CSRE 140: Decolonizing Anthropology (ANTHRO 143W)

The U.S. disciplinary formation of anthropology has had a long and complicated relationship with the conquest and colonization of Indigenous peoples and territories across the globe. This course explores the relationship between anthropology and colonialism, with a focus on the Americas. Students will first examine the discipline's historical entanglements with imperial powers and colonial regimes. Students will then consider how anthropologists have engaged other fields--particularly Native American and Indigenous studies and Latin American studies--to develop decolonial approaches to anthropological knowledge production. The course will conclude with an analysis of recent ethnographies of colonialism and decolonization by anthropologists and other scholars. Students will learn how and why colonialism has become an important concept for the investigation of society and culture from anthropological and interdisciplinary perspectives.
Terms: Spr | Units: 5
Instructors: Callejas, H. (PI)

CSRE 140S: Casablanca - Algiers - Tunis : Cities on the Edge (COMPLIT 236A, FRENCH 236, FRENCH 336, HISTORY 245C, JEWISHST 236A, URBANST 140F)

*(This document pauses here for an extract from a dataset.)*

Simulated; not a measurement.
{"material": "amorphous Ge₃₄Si₂₃Se₄₃", "family": "selector and phase-change alloys", "design": {"base": "Se", "second": "Ge", "second_percent": 34, "third": "Si", "third_percent": 23, "fourth": null, "fourth_percent": 0}, "nominal_atomic_percent": {"Ge": 34.0, "Se": 43.0, "Si": 23.0}, "method": "One cell of this glass, which learned potentials quenched from the melt and DFT then relaxed. One cell's values scatter about the glass's. The melts were cooled under a load, which was chosen to bring six trial glasses near their measured densities. So fast a quench leaves more disorder than a real glass has, and the composition may really crystallise or unmix. VASP then calculated the cells in r²SCAN+rVV10 at one k-point, without spin. A cell counts as relaxed if no force is over 0.15 eV/Å. A learned potential proposes how the ions follow a strain or a field, and directions in which it slides are pinned. That can leave one cell's modulus a fifth too high. The moduli are Voigt's averages, an upper bound. Neighbours are counted within 0.4 Å of the sum of their covalent radii but not across four-membered rings, and their means are over the atoms. The mean bond length averages each kind of bond's median. The formation energy is from the elements' crystals and molecules, whose runs had their own cutoff and k-meshes, with no correction. The electrons' responses are plain r²SCAN's. The spectrum is of independent electrons on a finer mesh, with the empty bands raised by HSE06's shift. Tauc's line is fitted where α is 100,000 to 400,000 per cm. The index is at 1550 nm, from that spectrum alone. The index leaves out the defects' absorption, below the Tauc gap or under 0.25 eV in r²SCAN. A nearly gapless cell's index can be a fifth from the others'.", "check_against_measurements": {"summary": "Against measurements on chalcogenide films and glasses, this method's mean error, and its root-mean-square error in a change, were: density 3% low and 4% (32 cases, and 1 with no value); Young's modulus 14% low and 20% (32 cases); index 7% high and 11% (18 cases); dielectric constant κ 4% high and 24% (8 cases, and 2 with no value); Tauc gap 22% low and 29% (27 cases). Over amorphous materials of all sorts, they were 1% high and 2% for 50 bond lengths, and 1% high and 13% for 53 coordination numbers. Between like materials the Tauc gap did no better than predicting no change. There were too few cases to judge dielectric constant κ. No formation energy or thermal conductivity was compared.", "properties": {"density": {"bar": "met", "least_change_taken_as_resolved": "10%"}, "Young's modulus": {"bar": "missed, with an error in a change of 20%, against a bar of 13% and 44% for predicting no change", "least_change_taken_as_resolved": "22%"}, "refractive index": {"bar": "missed, with an error in a change of 11%, against a bar of 3.5% and 22% for predicting no change", "least_change_taken_as_resolved": "13%"}, "mean bond length": {"bar": "missed, with an error in a change of 2.7% among films, against a bar of 2% and 22% for predicting no change", "least_change_taken_as_resolved": "4%"}, "mean coordination number": {"bar": "missed, with an error in a change of 13% (15% among films), against a bar of 10% and 69% for predicting no change", "least_change_taken_as_resolved": "17%"}}, "failed": {"Tauc gap, between like materials": "an error in a change of 29%, against a bar of 9% and 24% for predicting no change"}}, "atoms_in_the_cell": {"Ge": 34, "Se": 43, "Si": 23}, "density_g_per_cm3": 4.183, "youngs_modulus_gpa": 40.172, "mean_coordination": 3.16, "mean_bond_length_angstrom": 2.416, "formation_energy_ev_per_atom": -0.122, "bulk_modulus_gpa": 29.939, "shear_modulus_gpa": 15.737, "failures": [], "structure_from_the_learned_potential": {"cubic_cell_side_angstrom": 13.67, "positions_angstrom": {"Ge": [[13.095, 11.208, 10.281], [12.389, 3.215, 4.109], [13.231, 6.901, 2.827], [12.278, 11.67, 2.296], [11.727, 5.564, 4.378], [4.042, 4.335, 9.942], [9.412, 5.602, 3.325], [8.248, 7.322, 1.81], [10.144, 10.713, 3.307], [10.078, 10.656, 12.875], [6.312, 13.506, 1.346], [0.701, 10.879, 12.343], [12.951, 0.002, 10.889], [10.26, 2.017, 4.126], [8.859, 11.814, 9.726], [12.225, 8.13, 0.872], [2.366, 12.638, 3.918], [2.97, 0.049, 7.853], [12.65, 2.45, 7.953], [7.105, 13.222, 12.667], [1.785, 9.564, 1.841], [6.936, 2.312, 1.48], [5.523, 3.785, 13.66], [13.408, 10.229, 0.766], [11.096, 13.031, 12.578], [5.421, 11.463, 3.388], [10.478, 9.979, 7.506], [9.152, 0.833, 12.087], [8.076, 10.051, 7.975], [9.18, 2.342, 0.416], [10.814, 10.333, 10.488], [10.007, 9.103, 1.281], [2.146, 1.568, 6.062], [9.64, 2.252, 10.054]], "Se": [[11.533, 9.322, 5.315], [5.706, 9.234, 2.328], [3.131, 1.194, 3.93], [3.277, 11.655, 1.923], [2.309, 5.098, 4.875], [5.025, 6.671, 9.921], [10.915, 4.105, 0.67], [3.616, 11.12, 5.393], [10.892, 4.848, 9.891], [8.021, 2.36, 8.221], [11.089, 8.184, 9.153], [4.936, 7.825, 5.928], [5.335, 0.075, 11.114], [12.213, 6.101, 6.661], [5.109, 4.176, 6.784], [8.43, 7.779, 4.372], [7.806, 10.979, 11.936], [1.756, 4.85, 8.394], [1.932, 12.922, 12.642], [0.095, 1.387, 0.963], [10.308, 0.09, 5.57], [1.084, 9.026, 7.026], [6.479, 3.569, 11.414], [13.107, 12.231, 7.369], [7.344, 11.282, 5.911], [5.283, 0.338, 7.28], [5.535, 5.735, 3.19], [2.684, 7.803, 0.222], [3.238, 3.083, 13.658], [2.524, 1.439, 9.758], [4.513, 10.217, 12.209], [4.933, 10.426, 8.551], [5.721, 6.185, 13.585], [0.777, 5.007, 1.705], [12.801, 6.867, 12.562], [8.423, 7.052, 11.441], [0.286, 3.51, 11.48], [8.583, 12.773, 2.137], [1.456, 8.147, 3.733], [6.688, 2.567, 3.881], [11.284, 0.727, 8.985], [1.944, 8.152, 10.144], [8.133, 6.181, 7.627]], "Si": [[12.761, 3.247, 1.758], [6.154, 7.778, 3.992], [0.854, 2.933, 9.377], [13.443, 10.496, 5.877], [5.368, 11.819, 6.811], [1.139, 6.078, 13.265], [11.891, 13.665, 1.092], [12.565, 13.495, 5.505], [4.485, 5.712, 5.196], [8.593, 3.662, 4.622], [2.387, 4.464, 11.997], [2.447, 9.27, 12.051], [9.42, 6.564, 9.453], [0.04, 12.017, 4.114], [8.926, 4.058, 6.987], [9.998, 0.892, 2.059], [2.871, 3.789, 6.649], [6.423, 5.886, 11.44], [3.022, 11.604, 9.134], [13.49, 1.907, 5.788], [11.196, 4.32, 7.652], [3.674, 12.198, 11.337], [1.201, 10.089, 9.076]]}}, "structure_relaxed_by_dft": {"cubic_cell_side_angstrom": 13.724, "positions_angstrom": {"Ge": [[13.157, 11.281, 10.361], [12.461, 3.286, 4.07], [13.161, 6.902, 2.71], [12.744, 11.692, 2.131], [11.703, 5.609, 4.242], [3.981, 4.272, 10.073], [9.362, 5.676, 3.32], [8.316, 7.39, 1.722], [10.604, 10.628, 2.732], [10.175, 10.629, 12.693], [6.657, 13.211, 1.471], [0.666, 10.749, 12.423], [13.028, 0.034, 11.008], [10.332, 2.071, 4.129], [8.549, 11.685, 9.736], [12.46, 8.21, 0.743], [2.417, 12.841, 3.973], [2.997, 0.126, 7.907], [12.642, 2.565, 7.938], [7.178, 13.007, 12.781], [2.482, 9.355, 2.054], [6.973, 2.047, 1.582], [5.508, 3.424, 13.713], [0.319, 10.044, 0.96], [11.101, 13.034, 12.592], [5.48, 11.822, 3.332], [10.253, 10.075, 7.728], [9.113, 0.665, 11.995], [7.83, 9.732, 8.088], [9.2, 2.032, 0.445], [10.854, 10.53, 10.23], [10.141, 9.009, 0.873], [2.187, 1.732, 6.18], [9.512, 2.544, 10.243]], "Se": [[11.17, 10.071, 5.395], [5.931, 9.54, 2.284], [3.131, 1.366, 4.045], [3.43, 12.255, 1.928], [2.336, 5.289, 4.985], [5.021, 6.582, 10.248], [10.797, 3.987, 0.684], [3.368, 11.357, 5.629], [11.099, 4.976, 9.746], [8.094, 2.356, 8.134], [11.087, 8.199, 9.225], [4.998, 8.108, 5.905], [5.324, 13.707, 11.373], [12.193, 6.271, 6.483], [5.149, 4.41, 6.875], [8.525, 7.909, 4.307], [7.777, 10.739, 12.083], [1.789, 4.934, 8.514], [1.841, 12.861, 12.725], [0.075, 1.422, 0.869], [10.386, 0.279, 5.722], [0.735, 9.146, 7.035], [6.413, 3.323, 11.43], [13.224, 12.573, 7.449], [7.312, 11.173, 6.052], [5.344, 0.36, 7.374], [5.561, 5.928, 3.277], [2.788, 7.563, 13.691], [3.166, 2.893, 13.704], [2.377, 1.445, 9.849], [4.446, 10.212, 12.258], [4.861, 10.559, 8.634], [6.0, 5.779, 0.117], [0.709, 4.984, 1.646], [12.91, 6.889, 12.49], [8.512, 6.791, 11.571], [0.146, 3.412, 11.506], [8.901, 12.605, 2.649], [1.136, 8.1, 3.792], [6.667, 2.551, 3.957], [11.3, 0.976, 9.197], [1.999, 8.224, 9.994], [8.155, 6.22, 7.657]], "Si": [[12.746, 3.247, 1.69], [6.227, 8.026, 3.962], [0.79, 3.009, 9.376], [13.307, 10.804, 5.966], [5.319, 11.884, 6.818], [1.136, 5.983, 13.222], [12.03, 13.631, 1.019], [12.631, 13.707, 5.527], [4.508, 5.962, 5.286], [8.595, 3.69, 4.578], [2.282, 4.275, 12.04], [2.433, 9.172, 12.012], [9.455, 6.567, 9.494], [0.078, 12.205, 4.158], [8.952, 4.083, 6.962], [10.186, 0.739, 2.152], [2.928, 3.947, 6.717], [6.499, 5.645, 11.619], [2.966, 11.722, 9.155], [13.591, 2.043, 5.794], [11.235, 4.464, 7.516], [3.593, 12.197, 11.421], [1.136, 10.185, 9.05]]}}, "run_times": ["melt and quench on a learned NEP in LAMMPS, and an anneal on PET-MAD-S 1.6, 6 runs (100 atoms): 1,174 to 1,464 s each on 4 vCPUs (AMD EPYC).", "r²SCAN+rVV10 relaxation in VASP, 6 runs (100 atoms): 364 to 1,359 s each on 16 vCPUs (AMD EPYC, Intel Xeon).", "r²SCAN response to a field in VASP, 3 runs (100 atoms): 973 to 4,907 s each on 16 vCPUs (AMD EPYC, Intel Xeon).", "r²SCAN+rVV10 force constants in VASP, 3 runs (100 atoms): 519 to 709 s each on 16 vCPUs (AMD EPYC).", "r²SCAN+rVV10 elastic constants in VASP, 6 runs (100 atoms): 682 to 942 s each on 16 vCPUs (AMD EPYC, Intel Xeon).", "HSE06 levels in VASP, 4 runs (100 atoms): 114 to 187 s each on 16 vCPUs (AMD EPYC, Intel Xeon).", "r²SCAN optical spectrum in VASP, 4 runs (100 atoms): 307 to 942 s each on 16 vCPUs (Intel Xeon).", "r²SCAN response to a field in VASP, with no result: 48 s on 16 vCPUs (Intel Xeon)."]}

Casablanca, Algiers and Tunis embody three territories, real and imaginary, which never cease to challenge the preconceptions of travelers setting sight on their shores. In this class, we will explore the myriad ways in which these cities of North Africa, on the edge of Europe and of Africa, have been narrated in literature, cinema, and popular culture. Home to Muslims, Christians, and Jews, they are an ebullient laboratory of social, political, religious, and cultural issues, global and local, between the nineteenth and twenty-first centuries. We will look at mass images of these cities, from films to maps, novels to photographs, sketching a new vision of these magnets as places where power, social rituals, legacies of the Ottoman and French colonial pasts, and the influence of the global economy collude and collide. Special focus on class, gender, and race.